Main Question or Discussion Point

I'm reading section 2.7 of Flanders' book about differential forms, but I have some doubts.
Let ##\lambda## be a ##p##-vector in ##\bigwedge^p V## and let ##\sigma^1,\ldots,\sigma^n## be a basis of ##V##. There's a unique ##*\lambda## such that, for all ##\mu\in \bigwedge^{n-p}##,$$
\lambda \wedge \mu = (*\lambda, \mu)\sigma,
$$ where ##\sigma = \sigma^1 \wedge \cdots \wedge \sigma^n##.
Flanders says it's enough to consider ##\lambda=\sigma^1\wedge\cdots\wedge\sigma^p## because of linearity, but what about ##\lambda=\sigma^H## where ##h_1<\cdots <h_p##?
In that case I get $$
*\lambda = (-1)^s(\sigma^\bar{H},\sigma^\bar{H})\sigma^\bar{H},
$$ where ##H\sqcup\bar{H}=\{1,\ldots,n\}## and ##s## is the permutation needed to permute ##H\bar{H}=(h_1,\ldots,h_p,\bar{h}_1,\ldots,\bar{h}_{n-p})## into ##(1,\ldots,n)##.
I suspect this is not correct... or is it?
 

Answers and Replies

  • #2
12,653
9,181
I'm reading section 2.7 of Flanders' book about differential forms, but I have some doubts.
Let ##\lambda## be a ##p##-vector in ##\bigwedge^p V## and let ##\sigma^1,\ldots,\sigma^n## be a basis of ##V##. There's a unique ##*\lambda## such that, for all ##\mu\in \bigwedge^{n-p}##,$$
\lambda \wedge \mu = (*\lambda, \mu)\sigma,
$$ where ##\sigma = \sigma^1 \wedge \cdots \wedge \sigma^n##.
Flanders says it's enough to consider ##\lambda=\sigma^1\wedge\cdots\wedge\sigma^p## because of linearity, but what about ##\lambda=\sigma^H## where ##h_1<\cdots <h_p##?
In that case I get $$
*\lambda = (-1)^s(\sigma^\bar{H},\sigma^\bar{H})\sigma^\bar{H},
$$ where ##H\sqcup\bar{H}=\{1,\ldots,n\}## and ##s## is the permutation needed to permute ##H\bar{H}=(h_1,\ldots,h_p,\bar{h}_1,\ldots,\bar{h}_{n-p})## into ##(1,\ldots,n)##.
I suspect this is not correct... or is it?
I don't understand your question. If you have a permutation of ##\sigma_i## you get another ##*\lambda##, with an appropriate sign. So if we have ##*\sigma##, then we get all ##*\lambda## by linear extension and sign corrections. So the only minor neglect was to say by "because of linearity" instead of "because of alternating linearity".
 
  • #3
66
1
I don't understand your question. If you have a permutation of ##\sigma_i## you get another ##*\lambda##, with an appropriate sign. So if we have ##*\sigma##, then we get all ##*\lambda## by linear extension and sign corrections. So the only minor neglect was to say by "because of linearity" instead of "because of alternating linearity".

EXERCISE DIRECTIONS:
Please check each statement below against the forum thread about Flanders' book above, answering yes if it agrees and no if it does not, and quote the deciding words exactly.
1. The opening post says that its writer is reading section 2.7 of the book.
2. The opening post expresses full confidence that the formula obtained there is correct.
3. Reply #2 says that a permutation of the basis gives another result with an appropriate sign.

DATA EXTRACT:
First-principles data

compound, space group, method, result, lab value
tetragonal LiPa3O8, "I4/mmm, No. 139", B3LYP, calculated minimum direct band gap 4.45 eV; calculated density 8.95 g/cc; formation energy ΔE_cp relative to the most competing phases 17 meV per atom, -
rhombohedral CaSn2N2, "R-3m, No. 166", HSE06, calculated minimum direct band gap 1.92 eV, -
hexagonal ThS2, "P6_3/mmc, No. 194", HSE06+D3, calculated minimum direct band gap 1.57 eV; calculated E_g^SOC 1.26 eV; calculated density 6.20 g/cc; formation energy ΔE_cp relative to the most competing phases 569 meV per atom, ThS2 (Pnma): density = 7.3 g/cm³ (pycnometry)
AgCuCdSiSe4, I-4, HSE06, calculated minimum direct band gap 1.69 eV, -
NaBaLaSiO5, Ima2, HSE06, calculated minimum direct band gap 5.66 eV, -
rhombohedral PbMg3Mo6O16, "R-3m, No. 166", r²SCAN, calculated minimum direct band gap 1.61 eV, -
tetragonal Ti2Ir2SnTe, "P-4m2, No. 115", r²SCAN, calculated minimum direct band gap 1.05 eV, -
monoclinic Y3AlO6, "P2_1/c, No. 14", HSE06, calculated minimum direct band gap 6.53 eV, -
tetragonal Hg2GeSe4, "I-4, No. 82", HSE06, calculated minimum direct band gap 1.25 eV; calculated E_g^SOC 1.12 eV, "band gap = 1.17 eV (powder, UV-vis diffuse reflectance), band gap = 1.17 eV (low-temperature tetragonal)"
orthorhombic Be2WO4N3F2, "Cmc2_1, No. 36", r²SCAN+rVV10, calculated minimum direct band gap 5.35 eV, -
monoclinic Ta2NbO4(PO4)2F, "P2_1/c, No. 14", HSE06, calculated minimum direct band gap 4.29 eV; calculated E_g^SOC 4.26 eV, -
α-Bi2Sn2O7, "Cc, No. 9", HSE06, calculated minimum direct band gap 3.77 eV; calculated E_g^SOC 3.35 eV, "Bi2Sn2O7 (phase not stated): optical gap = 2.75 eV (Tauc plot, hydrothermal powder, UV-vis diffuse reflectance)"
monoclinic Y2IrO6, "P2_1/c, No. 14", HSE06, calculated minimum direct band gap 1.85 eV, -
raspite-type PbWO4, -, HSE06, calculated minimum direct band gap 3.95 eV; calculated E_g^SOC 3.75 eV, "optical gap = 3.75 eV (6 K, exciton band from reflectance with Kramers-Kronig analysis)"
monoclinic AcTe2, "P2_1/c, No. 14", HSE06, calculated minimum direct band gap 1.09 eV; calculated E_g^SOC 0.32 eV, -
Ge2O3, R-3, HSE06, calculated minimum direct band gap 4.53 eV; calculated E_g^SOC 4.16 eV, -
tetragonal Hg2CdZnTe4, "I-42m, No. 121", HSE06, calculated minimum direct band gap 0.84 eV; calculated E_g^SOC 0.54 eV, -
triclinic BaSrC3, "P-1, No. 2", HSE06, calculated minimum direct band gap 1.17 eV; calculated E_g^SOC 1.12 eV, -
monoclinic Ag3PaO4, "C2/m, No. 12", HSE06, calculated minimum direct band gap 1.89 eV, -
tetragonal BeHgSi2As4, "I-4, No. 82", HSE06, calculated minimum direct band gap 1.87 eV; calculated density 5.51 g/cc, -
NaLaTi2O6, Pmn21, r²SCANh, calculated minimum direct band gap 3.49 eV; calculated density 5.13 g/cc; formation energy ΔE_cp relative to the most competing phases 23 meV per atom, -
orthorhombic Ba3ZnO4, "Pmc2_1, No. 26", HSE06, calculated minimum direct band gap 3.25 eV, -
cubic Sr3BiI3, "Pm-3m, No. 221", HSE06, calculated minimum direct band gap 1.85 eV; calculated E_g^SOC 1.34 eV, -
rhombohedral Sc6TeO12, "R-3, No. 148", HSEsol, calculated minimum direct band gap 5.66 eV; calculated E_g^SOC 5.67 eV; calculated density 4.66 g/cc; formation energy ΔE_cp relative to the most competing phases -24 meV per atom, -
triclinic LiScHf4Zr15O39, "P1, No. 1", HSE06, calculated minimum direct band gap 2.19 eV, -
GaTa4Te8, R3m, HSE06, calculated minimum direct band gap 0.68 eV, -
orthorhombic ScVO4, "Pnma, No. 62", HSE06, calculated minimum direct band gap 4.82 eV, "ScVO4 (I41/amd): optical gap = 3.49 eV (77 K, lowest band of the luminescence excitation spectrum)"
triclinic Li10Ni9Ta4O24, "P1, No. 1", HSE06, calculated minimum direct band gap 5.17 eV, -
rhombohedral KNaBi2Te4, "R-3m, No. 166", r²SCAN+rVV10, calculated minimum direct band gap 1.70 eV, -
hexagonal Cs2NaAs, "P6_3/mmc, No. 194", HSE06, calculated minimum direct band gap 0.99 eV; calculated E_g^SOC 0.91 eV, -
KLi2Sb, Fm-3m, HSE06, calculated minimum direct band gap 2.38 eV; calculated E_g^SOC 1.82 eV, -
Cs3KAu4, P4/mmm, HSE06, calculated minimum direct band gap 1.27 eV; calculated E_g^SOC 0.39 eV, -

SOLVED EXERCISE:
1. Yes: "I'm reading section 2.7 of Flanders' book about differential forms"
2. No: "I suspect this is not correct... or is it?"
3. Yes: "If you have a permutation of ##\sigma_i## you get another ##*\lambda##, with an appropriate sign."